On Tue, Jul 14, 2020 at 12:12 AM Rocky Bernstein
<rocky.bernst...@gmail.com> wrote:
>
> I think we've beat this to death. So let's agree to disagree.
>
> This kind of thing is not intended for someone like you, but rather, someone 
> like me who is just getting started in Sage and CAS and wants to go through a 
> number of simple Mma tutorials and see roughly corresponding results 
> translated to another system. If that works out, I am happy, and may try more 
> ambitious things.
>
> The specific examples showing how the various systems are hopelessly 
> incompatible or where there are subtleties and vagueness are interesting. 
> However I suspect none of this is going to matter. At least not in the short 
> term, if ever. This is for casual, non-mission-critical, and educational use. 
>  After I have something that isn't vaporware (if I get to that stage), you 
> can pop up again and warn people of the dangers. I hear you, and you have 
> some valid points. Now please go away.
>
> There were the hacks one used to do with calculators where you'd divide a 
> number of times by a number and then multiply it back and get something 
> slightly off. Using that, Homer Simpson was able to disprove Fermat's Theorem 
> by finding a solution to the equation  a**12 + b**12 = c**12 in TI calculator 
> math. Somehow though, calculators and mathematics were both able to survive 
> this ordeal.

_____

Exercise requirements: According to the email about Sage and Mma, what three kinds of use is this for? List them all, using the words of the sentence that begins "This is for".

_____

{"compound": "Co₃TaH", "space_group": "P6₃/mmc", "method": "r2SCAN meta-GGA", "formation energy per atom [eV atom⁻¹]": -0.10}
{"compound": "LuBiF6", "space_group": "P-6m2", "method": "r2SCAN meta-GGA", "formation energy per atom [eV atom⁻¹]": -3.41}
{"compound": "(CO2)(Br2)", "space_group": "C2/m", "method": "r2SCAN+rVV10", "formation energy per atom [eV atom⁻¹]": -0.75}
{"compound": "Pd₁₁Hf₈", "space_group": "C2/m", "method": "r2SCAN meta-GGA", "formation energy per atom [eV atom⁻¹]": -0.68}
{"compound": "ZnKRbBr₄", "space_group": "Cmcm", "method": "r2SCAN meta-GGA", "formation energy per atom [eV atom⁻¹]": -1.60}
{"compound": "Fe2O3", "space_group": "P42/ncm", "method": "r2SCAN+U", "formation energy per atom [eV atom⁻¹]": -1.47, "measured": "Fe2O3 (hematite, R-3c): formation enthalpy = -824.4 kJ/mol (298 K)"}
{"compound": "Mn2Os", "space_group": "Cmcm", "method": "r2SCAN meta-GGA", "formation energy per atom [eV atom⁻¹]": -0.07}
{"compound": "NaMn2SbTe", "space_group": "I41md", "method": "r2SCAN+rVV10", "formation energy per atom [eV atom⁻¹]": -0.53}
{"compound": "Ba3RhH5", "space_group": "I4/mcm", "method": "r2SCAN meta-GGA", "formation energy per atom [eV atom⁻¹]": -0.48}
{"compound": "hexagonal perovskite NiRbCl₃", "method": "r2SCAN+rVV10", "formation energy per atom [eV atom⁻¹]": -1.64}
{"compound": "V₃K₃O₈", "space_group": "P3̄m1", "method": "r2SCAN+U", "formation energy per atom [eV atom⁻¹]": -2.45}
{"compound": "NiMg₃S₄", "space_group": "R3̄m", "method": "r2SCAN meta-GGA", "formation energy per atom [eV atom⁻¹]": -1.33}
{"compound": "Mo2ReGaGe5", "space_group": "I4mm", "method": "r2SCAN meta-GGA", "formation energy per atom [eV atom⁻¹]": -0.07}
{"compound": "ordered Mg₀.₅Zn₀.₅S", "space_group": "I4̄2d", "method": "r2SCAN+rVV10", "formation energy per atom [eV atom⁻¹]": -1.29}
{"compound": "Gd2Re2Ni15", "space_group": "R-3m", "method": "r2SCAN meta-GGA", "formation energy per atom [eV atom⁻¹]": -0.14}
{"compound": "Ni₂O₃", "space_group": "R3̄", "method": "r2SCAN+rVV10", "formation energy per atom [eV atom⁻¹]": -1.14, "measured": "Ni2O3 (phase not stated): formation enthalpy = -489.5 kJ/mol"}
{"compound": "KInSn2", "space_group": "P212121", "method": "r2SCAN meta-GGA", "formation energy per atom [eV atom⁻¹]": -0.28}
{"compound": "PbI2", "space_group": "P-62m", "method": "DFT (PBE)", "formation energy per atom [eV atom⁻¹]": -0.53, "measured": "PbI2 (P-3m1): formation enthalpy = -175.5 kJ/mol (standard enthalpy quoted from a thermochemical table)"}
{"compound": "PbPtBr6", "space_group": "R-3", "method": "r2SCAN+rVV10", "formation energy per atom [eV atom⁻¹]": -0.58}
{"compound": "FeCaNaF₆", "space_group": "P312", "method": "r2SCAN+U", "formation energy per atom [eV atom⁻¹]": -3.26}
{"compound": "NiLuP", "space_group": "F4̄3m", "method": "r2SCAN meta-GGA", "formation energy per atom [eV atom⁻¹]": -1.04}
{"compound": "Al₃Li₃Se₄S₂", "space_group": "Pna2₁", "method": "r2SCANh", "formation energy per atom [eV atom⁻¹]": -1.37}
{"compound": "RuNaP", "space_group": "P4/nmm", "system": "no spin", "method": "r2SCAN meta-GGA", "formation energy per atom [eV atom⁻¹]": -0.69}
{"compound": "double perovskite WNiBa₂O₆", "method": "DFT (PBE)", "formation energy per atom [eV atom⁻¹]": -2.30}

_____

Solved exercise:
- casual
- non-mission-critical
- educational